Speaking in front of crowds has never been something I’ve aspired to. I’m much more comfortable behind a computer screen or in a living room. So when I was asked last April to speak at the Oklahoma City version of the Oklahoma Foster Care Forum I suggested that Craig and I do it together instead, knowing that if Craig was there I would default and make him do the bulk of the speaking. That plan didn’t work out, though, and I found myself with 2,155 type written words tucked inside a purple folder with white flowers on it, willing myself to stand up in front of a bunch of people I’d never seen before (and a few I see all the time) and not die.
Fast forward to after that event – I did not die. I also didn’t turn into John “Golden Mouth” Chrysostom or anything. It wasn’t my favorite thing to do ever, but it really didn’t kill me either, so there’s that. I think my comfort level increased by the fact that the topic I was presenting on was one about which I am passionate. I’m generally quiet by nature, but if you start asking me about the foster care crisis in Oklahoma, I suddenly build a soapbox and jump up on it. Because we really do have a foster care crisis in Oklahoma and I think most of us are content to defer to our preference for convenience as a way to excuse our lack of involvement in the biblical mandate to care for widows and orphans.

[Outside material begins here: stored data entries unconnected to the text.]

# Approximate values from a learned model

the LaOCl (001)–Cr (110) interface was studied in ML-r²SCAN+rVV10 with HSE06 band edges, where its electron barrier equals 1.39 eV.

Values estimated by a neural network for real and hypothetical materials (not simulated directly):

Q: What does ML-r²SCAN+SOC give for C₃H₁₃Cl₂Br₃OTi (P1̄)?
A: The conduction spin splitting coefficient α is 0.0000 eV Å.

Task: estimate the ML-r²SCAN+SOC result for ThFrAs₂Se₆ (P2₁/c).
Answer: conduction spin splitting coefficient α 0.0000 eV Å

Task: estimate the ML-r²SCAN+SOC result for WV₂SnSrO₁₁ (Pc).
Answer: conduction spin splitting coefficient α 0.0933 eV Å

Task: estimate the ML-r²SCAN+SOC result for CaThBr6 (P1).
Answer: conduction spin splitting coefficient α 0.1116 eV Å

Task: estimate the ML-r²SCAN+SOC result for ScAg₃Te₃ (scandium silver telluride) (R3̄).
Answer: conduction spin splitting coefficient α 0.0000 eV Å

Q: What does ML-r²SCAN+SOC give for fluorite-type RaF₂?
A: The conduction spin splitting coefficient α is 0.0000 eV Å.

Q: What does ML-r²SCAN+SOC give for RbLiSO4 (Pnma)?
A: The conduction spin splitting coefficient α is 0.0000 eV Å.

Task: estimate the ML-r²SCAN+SOC result for Ba₂CuGaS₄ (barium copper gallium sulfide) (P2₁/m).
Answer: conduction spin splitting coefficient α 0.0000 eV Å

Q: What does ML-r²SCAN+SOC give for KRb₂AsF₆ (Fm3̄m)?
A: The conduction spin splitting coefficient α is 0.0000 eV Å.

Task: estimate the ML-r²SCAN+SOC result for Mg2(SO3)F2 (Pnma).
Answer: conduction spin splitting coefficient α 0.0000 eV Å

Q: What does ML-r²SCAN+SOC give for Zn₂HgGeOs₂Se₆O₃ (P1̄)?
A: The conduction spin splitting coefficient α is 0.0014 eV Å.

Task: estimate the ML-r²SCAN+SOC result for O₁₁H₁₀As₂ (P1̄).
Answer: conduction spin splitting coefficient α 0.0000 eV Å

Task: estimate the ML-r²SCAN+SOC result for MoNaO₃F (P2₁/m).
Answer: conduction spin splitting coefficient α 0.0000 eV Å

Task: estimate the ML-r²SCAN+SOC result for LaSmO2Te (I4mm).
Answer: conduction spin splitting coefficient α 0.1881 eV Å

Task: estimate the ML-r²SCAN+SOC result for Na₄HfO₄ (sodium hafnium oxide) (P1̄).
Answer: conduction spin splitting coefficient α 0.0000 eV Å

## TeHfOx glass (Te:Hf = 50:50)
ML-r²SCAN+rVV10 results
remark: a learned potential made the glass
tensile modulus: 72 GPa

## Cu6NaO8 (Fm-3m, #225), neutral V(O) center, oxygen-rich environment
ML-r2SCAN results
energy of formation: 1.82 eV

## NaBrO2 (P2_1/c, #14)
ML-r2SCAN results
static k value: 5.92

## Zr3GaTeRuO2 (Pm-3m)
ML-r2SCAN results
ρ(300 K): 86 μΩ-cm

## PrCd(110) [Pm-3m] on top of SrO(100) [Fm-3m]
ML-r²SCAN+rVV10 results
remark: this method failed a lab check
work per unit area to separate the interface into two free surfaces: 0.84 J/m^2

## GePdGaSi2 (I-4m2)
ML-r2SCAN results
free-carrier plasma frequency: 4.95 eV

## Os(0001)–MoSi-terminated Mo3Si(001) interface
ML-r²SCAN+rVV10 results
remark: this method failed a lab check
reversible work per unit area to separate the interface into two free surfaces: 4.77 J/m^2

## ZnGeSe (R-3m, #166)
ML-r²SCAN and r²SCAN+rVV10 results
static k value: 12.3

## InAs(110) [F-43m]/AlInP2(112) [P-4m2] [zincblende (110)]
ML-r²SCAN+rVV10 with HSE06 band edges results
hole barrier from InAs into AlInP2: 0.56 eV

## TiZn3 on Si(111)
ML-r²SCAN with HSE06 band edges results
remark: this method failed a lab check
electron barrier height: 0.34 eV

## SrBa7Cd8S16 (P1), (321) surface
ML-r2SCAN results
surface energy per unit area: 0.53 J/m^2

## Ce2CO (I4_1/amd, #141)
ML-r2SCAN results
predicted electronic band gap: 0.00 eV

## AlAs(001) with a La3Sn7 overlayer
ML-r²SCAN with HSE06 band edges results
remark: this method failed a lab check
electron barrier height: 0.63 eV

## N-terminated diamond(110) with a Ru2B3 overlayer
ML-r2SCAN results
γ_int: 5.03 J/m^2

## HfLa2O5(101) (Pnma, #62)
ML-r2SCAN results
ionisation energy: 5.45 eV

## La0.58Ta0.38Si0.04O1.9 glass
ML-r²SCAN+rVV10 results
remark: a learned potential made the glass
tensile modulus: 84 GPa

SnMoO4 (I41/a, #88), (001)-oriented surface by ML-r2SCAN+rVV10 → ionisation energy 6.52 eV
Pt2GeS2 (Pbcn), (110) surface by ML-r2SCAN meta-GGA → ionisation energy 5.41 eV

Estimates, from a fitted model

For each compound: ML-estimated fundamental gap [eV]; ML-estimated microhardness [GPa]
Sr3Bi2TeO9: 2.56 5.1
Cs3Cr2S6F3: 1.70 1.67
Cu3NbS2.8Se1.2: 2.35 3.46
Sr0.2Ba0.8RbAsO4 [Pnma]: 5.34 2.39
Cs0.95K0.05: 3.39 0.181
Ga0.3Al0.7BiTeO6: 3.57 8.1
HAsO3: 4.97 3.42
Sc0.98In0.02CuCa0.05O2: 3.93 5.8
BaLa2Se5O14: 4.75 2.99
CrGeSe3: 0.99 2.79
Al0.11In0.89P: 1.63 4.88
AsNdSn2S6: 1.73 1.91
Mn0.16ZnCu2Sn0.84S4: 1.57 3.04
Hf0.3Ti0.7Zr3O8: 3.89 9.8
PbIrO4: 0.46 4.42
Rb6Al4O9: 5.38 4.07
As0.2Ge0.8: 0.56 4.84
Ga0.93Sb1.07Se0.3: 0.67 3.50
AgCd2AlSe4: 1.86 1.59
GaP7Rb10Si2: 1.46 1.87
Al0.95B0.05P: 2.40 7.4
Hf3PdSe2N3Cl9: 1.96 1.73
AgTe2 [C2/c]: 0.40 1.39
CdH2 [R-3m]: 3.42 1.33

Speaking on the topic of foster care is one thing, but sometimes it takes more than rhetoric to show you believe something to be true; sometimes it takes getting your hands dirty. Sometimes it means getting buried in what feels like a grave of bureaucracy in order to be available to do the necessary thing to which God calls His Church. Sometimes it means providing meals and meeting needs for other families who have given themselves to the task. And sometimes it means being willing to die to self in front of a large group of people and take a personal risk at the gain of stirring the heart of even one more family toward the cause of foster care.
Because some things require sacrifice, be it time, money, public speaking, or all of the above; for me, foster care has become that thing.
All of us are called to die to ourselves for the sake of the gospel. The oft-quoted Luke 9:23-25 reminds us, “If anyone would come after me, let him deny himself and take up his cross daily and follow me. For whoever would save his life will lose it, but whoever loses his life for my sake will save it. For what does it profit a man if he gains the whole world and loses or forfeits himself?” The question is, what does that cross look like? It should look a lot more like work gloves than Facebook status updates. It should feel more scary than safe. And it should come from conviction not condemnation.
Because that’s how the gospel works.